Meeting the Reliability Challenges of the Clean Energy Transition
Policies intended to meet climate targets must be informed by grid reliability needs. The energy transition requires planning and coordination for the types of generation resources that maintain reliable grid operations throughout the transition to a cleaner grid, and for the specific types of resources that could enable a fully decarbonized electric system. Reliable grid operations require both resource adequacy and operating reliability (NERC 2007).
Policies intended to meet climate targets must be informed by grid reliability needs. The reality—and the challenge—in the United States is that no one is in charge of setting decarbonization targets in the electricity sector while also maintaining grid reliability. Encouraging greater regional integration can enhance grid reliability, but regional market structures, Regional Transmission Organizations (RTOs), and Energy Imbalance Markets (EIMs) do not, on their own, resolve the policy coordination challenges that must be addressed. Fully decarbonizing the electricity sector requires coordinated, reliability-informed planning and targeted investment for specific types of resources, many of which are not yet commercially available.
Executive Summary:
Achieving state and federal targets for a decarbonized electricity sector will not happen merely by switching existing fossil resources for renewable resources. The energy transition requires planning and coordination for the types of generation resources that maintain reliable grid operations throughout the transition to a cleaner grid, and for the specific types of resources that could enable a fully decarbonized electric system. Reliable grid operations require both resource adequacy and operating reliability (NERC 2007). This paper focuses on the limits of prices alone to enable the reliable transition of the electricity sector, and the need for coordinated, reliability-informed policy planning that meets both resource adequacy and operating reliability.
Despite its Paris Agreement commitment to achieve specific clean energy and greenhouse gas emissions reduction targets, the United States (U.S.) does not have a plan to manage the reliable transition of its electricity sector. The reality—and the challenge—in the U.S. is that no one is in charge of setting decarbonization targets in the electricity sector while also meeting grid reliability. States set renewable targets, the Inflation Reduction Act (IRA) provides incentives for various technologies, and the Environmental Protection Agency (EPA) has proposed binding power plant emissions reduction targets, but fully decarbonizing the electricity sector requires coordinated, regional planning and targeted investments for specific types of resources, many of which are not yet commercially available.1 When resources providing essential reliability services—like balancing energy and operating reserves—are retired and are not replaced with assets providing similar capabilities, regional grid reliability is at risk, and so is the goal of fully decarbonizing the electricity sector.
Encouraging greater regional integration can enhance grid reliability, but regional market structures do not, on their own, resolve the policy coordination challenges that must be addressed. A Regional Transmission Organization (RTO) takes advantage of all resources to meet load and reliability requirements, but RTOs rely on market prices alone to incentivize the resources that provide balancing energy needed to maintain reliable grid operations. Additionally, evidence shows that relying on market prices alone has not been enough to incentivize sufficient generation resources to meet reliability targets. While an Energy Imbalance Market (EIM) enables the sharing of balancing energy, individual participants remain responsible for meeting their own reliability requirements, and without planning and coordination, there is no guarantee that balancing energy will be available to share in real-time grid operations.

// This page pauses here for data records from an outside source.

Relaxed structures from a DFT study of Mg on Ga's site in Ga2O3 (C2/m)

They can include metastable forms and reference structures, such as a clean host or a free molecule. Learned potentials proposed many of the starting structures, and made any amorphous part.

A periodic cell (Ga63MgO96, charge +1), relaxed in r2SCAN:
160
Lattice="0 -12.1589 0 10.8679 0 5.6456 -2.7772 -6.0795 11.2817" pbc="T T T"
O -0.295 -10.616 1.355
O -0.305 -7.583 1.369
O -0.305 -4.547 1.368
O -0.294 -1.515 1.352
Ga 0.716 -12.145 1.633
Ga 0.691 -9.099 1.664
Ga 0.688 -6.064 1.652
Ga 0.692 -3.031 1.661
O 3.563 -7.625 2.147
O 3.566 -4.506 2.144
O 3.349 -11.384 2.528
O 3.348 -0.75 2.529
O 1.204 -9.121 3.429
O 1.198 -6.065 3.418
O 1.203 -3.01 3.427
O 0.964 -12.144 3.452
Ga 4.004 -7.604 3.938
Ga 4.005 -4.528 3.935
Ga 4.076 -10.701 4.145
Ga 4.077 -1.434 4.146
O 5 -9.143 4.178
O 4.987 -6.066 4.216
O 5.004 -2.99 4.173
O 5.132 -12.146 4.464
Ga 0.763 -13.663 4.593
Ga 7.021 -12.146 4.615
Ga 0.763 -10.625 4.595
Ga 6.936 -9.107 4.604
Ga 0.805 -7.587 4.58
Ga 6.902 -6.067 4.592
Ga 0.805 -4.543 4.578
Ga 6.937 -3.025 4.604
O 2.664 -13.646 5.322
O 8.853 -12.146 5.303
O 2.664 -10.645 5.322
O 8.82 -9.092 5.292
O 2.696 -7.596 5.266
O 8.797 -6.066 5.283
O 2.697 -4.532 5.264
O 8.819 -3.042 5.294
O 0.609 -12.145 6.002
O 6.784 -10.607 6.012
O 0.625 -9.1 5.982
O 6.738 -7.588 5.978
O 0.646 -6.064 5.974
O 6.738 -4.543 5.978
O 0.626 -3.03 5.981
O 6.786 -1.525 6.014
Ga 2.485 -12.144 6.708
Ga 8.667 -10.615 6.703
Ga 2.513 -9.107 6.673
Ga 8.647 -7.582 6.68
Ga 2.527 -6.064 6.657
Ga 8.647 -4.55 6.682
Ga 2.513 -3.022 6.67
Ga 8.667 -1.517 6.707
O -1.717 -13.671 7.021
O -1.718 -10.613 7.02
O 4.43 -9.12 6.987
O -1.695 -7.574 7.006
O 4.425 -6.063 7.001
O -1.695 -4.551 7.007
O 4.431 -3.005 6.984
O 4.409 -12.142 7.07
Ga -0.708 -15.184 7.293
Ga 5.444 -13.654 7.314
Ga -0.735 -12.142 7.281
Ga 5.444 -10.63 7.313
Ga -0.709 -9.099 7.294
Ga 5.415 -7.588 7.296
Ga -0.684 -6.062 7.291
Ga 5.415 -4.537 7.296
O 2.128 -13.673 7.839
O 8.301 -12.145 7.849
O 2.129 -10.616 7.84
O 8.283 -9.089 7.844
O 2.165 -7.587 7.821
O 8.277 -6.066 7.837
O 2.17 -4.541 7.822
O 8.285 -3.042 7.846
O -0.254 -12.142 9.048
O -0.248 -15.182 9.075
O 5.915 -13.67 9.085
O 5.914 -10.618 9.085
O -0.246 -9.103 9.075
O 5.874 -7.58 9.071
O -0.173 -6.066 9.059
O 5.867 -4.547 9.073
Ga 2.679 -13.649 9.568
Ga 8.773 -12.144 9.623
Ga 2.681 -10.64 9.57
Ga 8.742 -9.086 9.618
Ga 2.645 -7.603 9.584
Ga 8.761 -6.065 9.61
Ga 2.652 -4.528 9.584
Ga 8.744 -3.043 9.62
O 3.635 -15.171 9.92
O 9.726 -13.688 9.929
O 3.663 -12.145 9.896
O 9.725 -10.6 9.93
O 3.636 -9.116 9.91
O 9.77 -7.58 9.89
O 3.595 -6.068 9.931
O 9.77 -4.55 9.89
Ga -0.603 -16.715 10.226
Ga 5.547 -15.187 10.242
Ga -0.617 -13.647 10.185
Ga 5.562 -12.145 10.239
Ga -0.62 -10.636 10.188
Ga 5.547 -9.1 10.239
Ga -0.609 -7.573 10.227
Ga 5.529 -6.065 10.239
O 1.309 -13.599 10.844
O 1.31 -10.691 10.848
O 1.318 -16.603 10.909
O 7.421 -15.196 10.932
O 7.428 -12.144 10.936
O 7.42 -9.093 10.932
O 1.317 -7.691 10.912
O 7.426 -6.063 10.916
O 5.357 -13.672 11.64
O -0.753 -12.145 11.616
O 5.358 -10.62 11.637
O 5.373 -7.588 11.627
O -0.786 -6.068 11.553
O 5.372 -4.541 11.627
O -0.711 -15.207 11.668
O -0.713 -9.093 11.66
Ga 1.21 -15.045 12.089
Ga 1.214 -9.243 12.091
Mg 1.245 -6.067 12.07
Ga 7.249 -13.667 12.33
Ga 1.121 -12.146 12.312
Ga 7.25 -10.623 12.329
Ga 7.263 -7.579 12.323
Ga 7.263 -4.548 12.323
O 3.029 -12.144 12.635
O 3.006 -15.216 12.688
O 3.013 -9.077 12.682
O 3.089 -6.067 12.721
Ga 4.025 -13.67 12.944
Ga 4.029 -10.62 12.945
Ga 4.073 -16.721 12.963
Ga 4.075 -7.571 12.965
O 6.885 -15.186 13.48
O 6.881 -12.145 13.487
O 6.882 -9.102 13.478
O 6.889 -6.064 13.481
O 4.55 -16.692 14.736
O 4.485 -13.668 14.716
O 4.487 -10.624 14.718
O 4.554 -7.6 14.737
Ga 7.352 -9.105 15.249
Ga 7.357 -15.185 15.251
Ga 7.35 -12.145 15.258
Ga 7.387 -6.064 15.251
O 8.369 -16.694 15.521
O 8.366 -7.596 15.519
O 8.354 -13.664 15.555
O 8.351 -10.624 15.552

A periodic cell (Ga31MgO48, charge +1), relaxed in HSE06:
80
Lattice="7.5168 1.5199 -5.6385 -6.1282 7.5993 -0.0024 4.7396 7.5993 5.6432" pbc="T T T"
O 3.458 6.073 -5.275
Ga 5.409 5.911 -4.865
Ga 5.34 3.002 -4.607
O 7.243 3.061 -4.287
O 1.114 7.596 -4.3
Ga 8.233 4.573 -3.974
Ga 2.085 6.073 -4.006
Ga 2.113 9.124 -4.004
O 4.994 4.607 -3.522
O 4.994 1.519 -3.439
O 4.743 8.376 -3.074
O 4.747 9.86 -3.081
O 2.541 3.053 -2.194
O 2.538 6.123 -2.227
O 8.739 7.575 -2.195
O 2.32 9.131 -2.18
O 2.564 12.159 -2.203
Ga 5.447 4.635 -1.762
Ga -0.705 6.054 -1.685
Ga -0.659 9.157 -1.682
O 6.421 6.156 -1.474
Ga 5.476 7.692 -1.47
Ga 5.474 10.554 -1.481
O 6.387 12.108 -1.459
O 0.297 4.545 -1.368
O 0.248 10.717 -1.358
O 0.217 7.588 -1.314
O 6.536 9.123 -1.155
Ga 2.189 4.601 -1.095
Ga 2.207 1.502 -1.045
Ga 8.353 6.082 -1.035
Ga 2.149 7.619 -1.037
Ga 8.422 9.101 -1.043
Ga 2.166 10.65 -1.037
O 4.105 4.662 -0.459
O -2.031 5.952 -0.368
O -2.017 9.235 -0.371
O 4.111 13.643 -0.372
O 4.06 7.634 -0.306
O 10.253 9.104 -0.345
O 4.063 10.624 -0.316
O 2.039 6.073 0.341
O -4.136 7.584 0.274
O 2.01 12.167 0.35
O 2.083 3.03 0.393
O 8.204 7.57 0.378
O 2.012 9.137 0.375
O 8.2 10.662 0.373
Mg -2.102 7.594 0.791
Ga -2.118 10.815 0.77
Ga 3.929 12.154 1.034
Ga 3.913 6.135 1.058
Ga 3.892 9.126 1.089
Ga 3.953 15.18 1.053
O 5.839 6.093 1.332
O 5.856 12.14 1.343
Relaxed surfaces of Ra5Ga6O14 (Cmc21)

Miller indices refer to the conventional cell with roughly a = 12.2 Å, b = 11.8 Å, c = 11.5 Å. A slab's termination, or an adsorbate's site, needn't be the most stable one. Unless it was free, the lattice is the bulk crystal's, which may come from another functional.

A (110) slab (24 Ga, 56 O and 20 Ra atoms), relaxed in r2SCAN:
100
Lattice="8.5215 0 0 0 11.7285 0 0 0 33.1168" pbc="T T F"
Ra 1.953 5.256 7.748
O 4.048 7.022 8.033
Ra 6.761 6.267 8.176
O 0.498 7.295 8.272
Ga 3.77 8.696 8.514
O 2.268 9.654 8.608
O 8.254 4.182 8.921
O 5.092 9.653 9.285
Ga 0.89 8.63 9.455
O 3.094 4.169 9.654
Ga 8.351 2.83 10.04
O 8.123 9.783 10.1
Ra 3.345 11.654 10.056
O 1.351 1.939 10.486
O 6.52 7.325 10.479
Ga 6.441 9.157 10.521
Ra 4.111 6.277 10.777
O 1.801 7.815 10.89
O 6.999 2.125 10.961
Ga 2.659 3.166 11.09
O 4.105 2.142 11.687
O 5.919 9.973 12.148
Ga 5.791 2.868 12.153
O 2.36 10.535 12.189
O 5.75 4.668 12.299
Ra 8.163 6.122 12.284
Ra 8.278 11.649 12.314
O 1.956 4.207 12.496
Ga 2.257 8.742 12.469
O 3.904 7.923 12.907
Ga 5.338 8.901 13.554
O 1.08 7.994 13.703
Ra 3.81 0.459 13.769
O 6.218 2.01 13.803
O 1.313 1.475 13.872
Ga 1.321 3.261 13.996
Ra 4.065 5.525 14.152
O 6.712 7.834 14.246
O 8.297 4.186 14.591
Ga 8.333 8.731 14.81
O 8.166 10.528 14.855
O 4.538 9.799 15.014
Ga 6.893 3.075 15.17
O 2.613 3.61 15.326
O 5.418 3.942 15.965
Ra 1.252 0.548 16.321
Ra 6.318 11.427 16.428
O 3.775 7.079 16.526
O 0.077 7.978 16.525
Ga 3.803 8.898 16.501
O 3.922 1.215 16.59
O 7.62 2.114 16.592
Ga 3.894 3.033 16.616
Ra 1.379 5.562 16.689
Ra 6.445 6.412 16.795
O 2.279 9.806 17.152
O 5.084 9.474 17.791
Ga 0.804 8.939 17.946
O 3.159 3.935 18.103
Ga 7.886 2.867 18.307
O 8.052 4.664 18.262
O 7.921 10.051 18.526
O 0.985 1.969 18.871
Ra 3.632 11.389 18.964
Ga 6.376 9.125 19.12
O 6.384 7.339 19.245
Ra 3.887 6.323 19.348
O 1.479 7.875 19.314
O 6.616 2.13 19.414
Ga 2.359 3.037 19.563
O 3.793 2.059 20.21
Ga 5.44 2.878 20.648
O 5.741 10.072 20.621
Ra 8.055 0.257 20.832
Ra 7.941 5.785 20.802
O 1.947 10.532 20.818
O 5.337 4.671 20.928
O 1.778 4.108 20.968
Ga 1.906 8.733 20.964
O 3.592 8.006 21.43
Ga 5.038 9.03 22.026
O 5.896 1.95 22.227
O 0.697 7.989 22.156
Ra 3.586 0.412 22.34
O 1.177 1.461 22.637
Ga 1.256 3.293 22.596
O 6.346 7.803 22.631
O 8.096 3.918 23.017
Ra 4.352 5.79 23.061
Ga 7.867 8.694 23.077
O 4.603 10.033 23.463
Ga 6.807 2.766 23.661
O 2.605 3.789 23.831
O 7.964 10.046 24.196
O 5.429 3.79 24.509
Ga 3.927 2.832 24.603
O 7.199 1.431 24.845
Ra 0.936 0.402 24.941
O 3.649 1.158 25.083
Ra 5.744 11.12 25.369

A (110) slab (24 Ga, 56 O and 20 Ra atoms), relaxed in r2SCAN with the first 50 atoms held:
100
Lattice="8.5215 0 0 0 11.7285 0 0 0 32.8984" pbc="T T F"
O 7.872 2.068 12.247
O 4.202 1.213 12.272
Ga 4.194 3.033 12.264
Ra 1.636 5.502 12.308
Ra 6.735 6.385 12.341
O 2.542 9.789 12.807
O 5.323 9.455 13.43
Ga 1.066 8.892 13.573
O 3.456 3.925 13.751
O 8.302 4.617 13.884
Ga 8.149 2.818 13.971
O 8.167 9.997 14.142
O 1.288 1.977 14.49
Ra 3.926 11.367 14.673
Ra 4.189 6.385 14.805
O 6.656 7.324 14.806
Ga 6.612 9.11 14.761
O 1.733 7.841 14.951
O 6.896 2.009 15.055
Ga 2.644 3.028 15.202
O 4.058 2.068 15.939
Ga 5.773 2.818 16.272
O 5.943 9.997 16.295
O 5.681 4.617 16.421
Ra 8.174 5.876 16.374
Ra 8.319 0.012 16.524
O 2.29 10.481 16.477
O 2.029 4.133 16.603
Ga 2.199 8.682 16.626
O 3.913 7.932 16.96
Ga 5.328 8.892 17.697
O 1.075 7.873 17.844
O 6.238 1.977 17.948
Ra 3.783 0.52 18.093
O 1.316 1.46 18.092
Ga 1.36 3.245 18.138
Ra 4.046 5.502 18.225
O 6.684 7.841 18.408
O 8.326 4.133 18.756
Ga 8.344 8.682 18.927
O 8.192 10.481 19.014
O 4.516 9.789 19.147
Ga 6.906 3.028 19.326
O 2.649 3.59 19.469
O 5.429 3.925 20.091
Ra 1.237 0.52 20.558
O 3.77 7.077 20.626
Ga 3.778 8.897 20.635
Ra 6.336 11.367 20.59
O 0.1 7.932 20.652
Ra 0.08 0.088 8.228
O 2.63 3.933 8.285
O 4.527 8.301 8.312
O 2.714 10.955 8.355
Ra 4.022 1.49 8.908
Ga 3.105 9.36 8.995
Ra 4.074 5.626 9.366
O 1.412 1.593 9.565
O 6.647 1.599 9.623
Ga 1.513 3.407 9.621
O 1.888 8.17 9.632
Ga 5.729 8.692 9.569
O 7.221 7.854 9.903
O 8.496 4.195 10.297
O 8.403 10.462 10.373
Ga 0.337 8.712 10.463
O 4.572 9.723 10.575
Ga 7.165 2.955 10.764
O 2.875 3.589 10.998
O 5.641 3.906 11.397
Ra 6.491 11.547 11.937
Ra 1.599 0.587 11.952
O 4.099 7.068 12.003
O 0.402 7.929 12.149
Ga 4.017 8.865 12.214
O 7.57 2.065 20.749
Ga 3.954 3.001 20.684
O 3.873 1.204 20.895
Ra 6.372 6.451 20.946
Ra 1.481 5.683 20.961
O 2.331 9.77 21.501
O 5.097 9.453 21.9
Ga 0.807 8.819 22.135
O 3.4 3.858 22.323
Ga 7.634 2.847 22.436
O 8.09 4.598 22.525
O 7.997 10.059 22.601
O 0.75 1.989 22.996
O 6.084 2.305 23.267
Ga 2.243 2.828 23.33
O 1.325 7.463 23.276
O 6.56 7.457 23.333
Ga 6.459 9.272 23.277
Ra 3.898 11.491 23.533
Ga 4.867 3.496 23.904
Ra 3.949 7.354 23.99
O 5.258 5.091 24.544
O 3.445 2.437 24.587
O 5.341 9.797 24.614
Ra 7.892 5.952 24.671

A (001) slab (12 Ga, 28 O and 10 Ra atoms), relaxed in r2SCAN with the first 18 atoms held:
50
Lattice="8.5215 0 0 -0.2748 8.5171 0 0 0 27.1402" pbc="T T F"
O 5.704 3.642 11.365
O 3.456 5.819 11.365
O 2.303 0.154 11.573
O 0.08 2.307 11.573
O 8.302 5.952 12.057
O 5.681 8.489 12.057
Ra 4.321 1.776 12.942
Ra 1.636 4.376 12.942
Ra 8.174 8.442 13.316
Ra 6.735 4.408 13.824
Ra 4.189 6.873 13.824
O 4.045 4.177 14.517
O 6.656 6.874 14.764
O 1.35 1.395 15.313
O 6.959 1.959 15.281
O 1.733 7.018 15.281
O 4.188 0.51 15.371
O 0.375 4.203 15.371
Ra 4.286 1.627 7.991
Ra 1.488 4.336 7.991
O 3.977 4.108 8.711
O 1.783 1.841 8.836
O 6.41 1.527 9.507
O 7.963 4.303 9.523
O 1.319 6.456 9.507
O 6.906 7.132 9.535
O 4.044 8.098 9.523
Ga 8.147 6.036 10.244
Ga 5.77 8.338 10.244
Ga 7.19 2.907 10.419
Ga 2.674 7.28 10.419
Ga 4.161 4.297 10.483
Ga 1.648 1.702 10.622
O 2.91 3.006 11.196
Ga 2.468 0.17 16.032
Ga 0.09 2.472 16.032
Ga 5.59 1.287 16.337
Ga 4.055 4.188 16.339
Ga 1.106 5.629 16.337
Ga 6.607 6.823 16.52
O 5.345 5.52 17.022
O 4.911 2.771 17.251
O 2.612 4.997 17.251
O 8.172 6.246 17.446
O 5.98 8.369 17.446
O 8.387 2.388 17.85
O 2.116 8.46 17.85
Ra 6.801 4.054 18.611
Ra 3.833 6.928 18.611
Ra 0.122 0.126 18.827

A (221) slab (36 Ga, 84 O and 30 Ra atoms), relaxed in r2SCAN with the first 57 atoms held:
150
Lattice="8.5215 0 0 0.2748 24.9554 0 0 0 28.0966" pbc="T T F"
Ra 3.783 19.07 11.811
O 4.516 16.398 11.963
Ra 8.174 24.691 12.023
Ra 1.361 11.796 12.077
O 8.192 17.094 12.074
O 1.316 19.954 12.131
O 6.238 20.489 12.172
Ra 3.651 5.477 12.298
Ra 6.46 12.614 12.408
O 3.77 13.344 12.427
Ga 7.874 8.705 12.724
O 8.622 14.139 12.743
Ga 1.36 21.616 12.783
O 1.013 7.738 12.925
O 3.181 9.821 12.895
Ga 3.778 15.052 13.056
Ga 1.924 2.287 13.218
O 3.639 1.468 13.275
O 8.027 10.426 13.256
O 5.668 3.636 13.356
O 6.621 7.575 13.466
Ra 4.046 23.708 13.636
O 2.016 4.029 13.692
O 8.326 22.239 13.668
Ga 6.906 21.006 13.826
Ra 6.336 17.388 13.857
Ga 2.369 8.482 13.952
O 2.267 15.655 14.009
O 0.801 1.111 14.086
Ra 1.237 18.229 14.128
Ra 8.045 5.196 14.166
O 2.649 21.486 14.152
Ga 5.053 2.119 14.296
O 3.784 7.328 14.317
Ga 0.791 14.55 14.422
O 5.048 15.128 14.48
O 6.409 0.888 14.606
O 3.927 18.801 14.582
Ra 3.914 11.773 14.725
O 7.597 19.613 14.85
Ga 5.498 7.92 14.886
O 5.429 21.588 14.851
O 6.381 12.656 15.047
Ga 3.919 20.514 15.195
O 7.892 15.395 15.334
Ga 8.069 1.501 15.381
O 1.459 13.093 15.359
O 1.754 9.043 15.647
O 5.407 9.56 15.641
Ga 6.337 14.35 15.613
Ra 3.508 5.139 15.814
O 4.241 2.467 15.966
Ra 7.899 10.76 16.026
O 7.917 3.163 16.076
O 1.041 6.023 16.134
Ra 1.361 22.82 16.08
O 5.964 6.558 16.175
Ra 1.725 0.812 7.686
O 4.309 5.526 8.153
Ra 4.36 19.487 8.296
Ra 6.525 1.596 8.389
O 3.818 2.315 8.428
O 7.49 9.378 8.44
O 8.197 24.23 8.443
O 0.257 2.68 8.694
Ra 2.399 6.947 8.714
Ga 8.257 22.537 8.905
O 3.092 23.945 9.008
Ga 3.796 4.01 9.08
O 1.236 21.534 9.079
O 4.152 15.521 9.242
O 6.858 21.45 9.35
O 2.42 18.055 9.477
Ra 6.429 6.333 9.676
Ga 0.301 9.748 9.716
Ra 3.766 13.072 9.726
Ga 2.607 16.334 9.787
O 5.745 17.98 9.764
O 2.178 4.626 9.913
Ga 6.492 10.016 9.934
Ga 2.634 22.479 9.939
O 2.079 9.894 9.994
Ra 8.313 19.153 10.226
O 4.072 21.238 10.161
Ga 0.769 3.39 10.317
O 7.872 11.306 10.284
O 1.449 15.079 10.335
Ga 5.539 16.27 10.343
O 5.084 4.148 10.467
O 4.113 7.731 10.485
O 4.878 10.62 10.483
O 6.785 14.945 10.597
Ra 3.86 0.76 10.738
O 6.406 1.622 10.931
O 7.59 8.687 10.863
Ga 5.763 21.816 10.862
O 7.852 4.306 11.139
Ga 3.595 9.323 11.132
O 1.473 2.041 11.375
Ga 8.425 15.434 11.395
O 5.75 23.485 11.48
Ga 6.332 3.302 11.609
O 1.982 22.943 11.638
O 3.701 24.363 16.213
Ra 3.665 16.746 16.516
O 8.18 0.117 16.63
Ga 7.651 19.734 16.719
Ra 6.194 23.487 16.699
Ga 1.13 7.681 16.84
Ga 3.494 1.051 17.014
O 3.728 20.777 16.98
O 0.707 18.693 17.059
Ga 1.807 13.423 17.195
O 6.141 18.675 17.191
O 7.813 21.438 17.21
O 5.687 14.758 17.316
O 8.046 8.35 17.445
O 3.503 12.514 17.432
Ga 6.843 6.98 17.802
O 2.043 15.081 17.826
O 1.956 1.57 17.883
Ra 5.974 3.423 17.949
Ra 4.09 9.723 17.898
O 0.531 12.381 18.028
Ga 5.028 13.233 17.981
Ra 7.735 16.663 18.132
Ga 4.758 19.64 18.132
Ra 0.967 4.082 18.224
O 2.529 7.687 18.153
Ga 0.549 0.422 18.263
O 4.886 0.973 18.311
O 3.638 4.903 18.541
O 3.485 18.285 18.522
O 7.403 5.503 18.629
Ga 3.893 6.615 18.72
Ga 1.738 18.999 18.736
O 5.335 7.664 18.839
O 6.223 12.296 18.899
O 1.169 23.711 18.857
Ga 7.858 13.126 19.137
O 7.717 1.419 19.225
Ga 6.253 0.379 19.335
O 5.438 20.661 19.416
O 1.755 20.622 19.459
Ra 3.518 22.514 19.483
O 0.887 17.682 19.753
O 6.196 23.68 19.753
Ra 7.902 21.67 19.867
O 8.211 14.559 20.046
Ra 2.073 15.75 20.375

A (112) slab (36 Ga, 84 O and 30 Ra atoms), relaxed in r2SCAN with the first 80 atoms held:
150
Lattice="8.5215 0 0 0.5497 20.6814 0 0 0 31.9884" pbc="T T F"
Ra 8.449 10.046 12.24
Ga 4.328 15.264 12.314
Ra 8.869 20.263 12.325
Ga 4.194 4.804 12.397
O 6.931 12.158 12.544
O 5.704 5.878 12.741
O 8.741 17.498 12.7
O 1.288 2.371 12.79
Ra 4.321 8.309 12.982
O 6.896 1.924 13.136
O 2.008 12.333 13.051
Ga 1.341 14.063 13.135
Ga 8.149 3.275 13.188
O 2.817 15.202 13.44
O 5.598 14.5 13.517
Ra 4.333 19.259 13.634
O 4.058 1.229 13.686
O 3.456 4.085 13.975
Ga 6.887 13.208 13.988
Ga 2.644 2.381 14.059
O 4.188 10.729 14.265
Ra 6.886 16.702 14.323
O 8.442 14.221 14.368
O 1.866 19.793 14.407
Ga 5.773 1.38 14.493
Ra 1.636 6.167 14.456
O 8.302 4.367 14.621
O 1.35 9.968 14.718
Ga 2.474 11.429 14.694
O 6.788 20.204 14.751
O 6.959 9.485 15.012
Ra 1.787 17.229 15.031
Ra 6.735 6.641 15.201
Ga 5.603 10.666 15.474
O 4.045 7.224 15.641
O 6.218 12.448 15.589
O 4.477 17.431 15.733
O 2.029 1.853 15.764
Ra 4.201 14.56 15.797
Ga 1.36 0.086 15.903
Ga 8.619 9.534 15.999
O 5.681 2.278 16.06
O 2.565 12.572 16.091
O 0.375 7.688 16.359
O 8.146 17.937 16.422
Ga 7.455 19.665 16.398
Ra 4.189 4.611 16.599
O 3.198 19.867 16.942
O 8.326 0.08 16.985
O 4.791 9.981 17.036
Ra 8.174 3.031 17.07
Ga 4.053 8.249 17.144
Ra 8.594 13.248 17.155
Ga 4.469 18.47 17.227
O 6.656 5.143 17.374
O 8.467 10.483 17.53
O 1.563 16.037 17.62
O 5.979 19.544 17.571
Ra 4.046 1.294 17.812
O 1.733 5.317 17.881
Ga 1.066 7.048 17.965
O 7.171 15.591 17.966
Ga 8.424 16.942 18.018
O 5.323 7.485 18.348
O 2.542 8.187 18.27
Ra 4.058 12.244 18.464
O 4.333 14.896 18.516
Ga 6.612 6.193 18.818
O 3.731 17.751 18.805
Ga 2.918 16.047 18.889
O 3.913 3.714 19.095
O 8.167 7.206 19.198
Ra 6.611 9.687 19.153
O 1.591 12.778 19.237
Ga 6.048 15.047 19.323
Ra 1.91 19.834 19.286
O 1.075 2.953 19.548
Ga 2.199 4.414 19.524
O 8.576 18.033 19.451
O 6.513 13.189 19.581
O 1.517 9.393 8.185
O 7.076 9.441 8.611
Ga 8.599 10.344 8.609
Ra 4.242 5.877 8.86
O 4.316 8.363 9.136
O 8.587 12.041 9.173
Ra 2.26 13.598 9.277
Ga 2.896 9.54 9.371
O 3.299 11.302 9.548
O 4.727 18.04 9.494
O 1.742 5.932 9.633
Ga 6.057 8.56 9.803
O 6.436 6.688 10.039
O 1.869 17.035 10.116
Ra 6.956 13.853 10.243
Ra 1.426 3.564 10.275
Ga 3.161 18.247 10.327
O 7.308 16.567 10.37
Ga 6.012 17.806 10.796
O 4.045 3.74 10.918
O 4.313 14.214 10.858
Ra 4.516 0.949 10.977
Ga 1.632 7.046 11.046
O 2.216 8.808 11.061
Ga 0.463 16.54 11.188
O 2.962 19.823 11.198
Ga 7.183 5.975 11.55
O 6.028 9.34 11.452
O 0.712 14.664 11.48
O 6.369 19.469 11.529
O 7.897 4.251 11.599
Ra 4.441 11.672 11.767
O 2.913 6.183 12.188
O 8.616 7.021 12.198
O 4.926 17.01 12.236
O 6.65 2.448 19.717
Ra 1.46 10.261 19.767
Ra 6.98 20.282 19.927
Ga 5.322 3.599 20.332
O 3.821 0.076 20.423
O 5.984 5.419 20.438
Ra 3.936 7.322 20.588
Ga 8.276 2.527 20.718
O 2.455 15.514 20.664
O 4.224 10.205 20.831
Ga 1.749 13.748 20.761
O 2.101 5.645 20.857
O 5.945 15.951 20.904
O 7.907 10.904 21.06
Ga 7.397 12.631 21.155
O 8.427 0.771 21.305
Ra 4.291 18.303 21.554
Ga 4.499 11.692 21.733
O 8.669 13.882 21.662
Ra 8.552 16.687 21.702
Ra 8.343 6.046 21.768
O 3.136 12.89 21.773
O 4.704 2.766 21.893
Ga 3.849 1.094 21.96
O 7.987 3.646 22.137
O 1.773 18.882 22.06
O 5.892 12.597 22.403
Ra 4.651 14.861 22.682
Ga 1.456 20.578 22.663
O 5.346 0.139 22.824
O 2.405 0.871 23.037
O 6.614 17.983 23.154
Ga 7.112 19.623 23.465
Ra 6.642 2.269 23.706
O 8.561 20.551 23.976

The choice of a regional market structure is separate and apart from decisions about the procurement of the mix of generation resources that enable grid operators to keep the lights on in the first place. Coordinated, reliability-informed policy planning requires input from individual Balancing Authorities (BAs) and RTOs, who do not set policy but are responsible for maintaining reliable system operations with resources that enter and exit in response to policy targets. State regulators and state policymakers, who do set policy, must recognize their role in ensuring that the targets they set enable reliable grid operations now and in a future decarbonized system. Today, only two states, New York and California, are beginning to consider reliability-informed system planning and targeted incentives for the types of resources that can enable a fully decarbonized sector.
A recent task force established by the U.S. Department of Energy, with the National Association of Regulatory Utility Commissioners (NARUC) and the National Association of State Energy Officials (NASEO), offers ways to begin addressing these challenges. The task force focused on the need for an aligned system planning process that considers generation resource adequacy, along with transmission system planning and distribution system planning.2 It also identified the fundamentals of system planning, mechanisms for considering policy goals within specific planning processes, and options for holistic planning in both restructured and non-restructured states. An important next step in the work of the NARUC-NASEO Task Force effort could be to consider how regional advisory bodies, national and regional reliability entities,3 and state-led institutions within different market structures could enable coordinated planning that meets resource adequacy and operating reliability needs now and throughout the transition.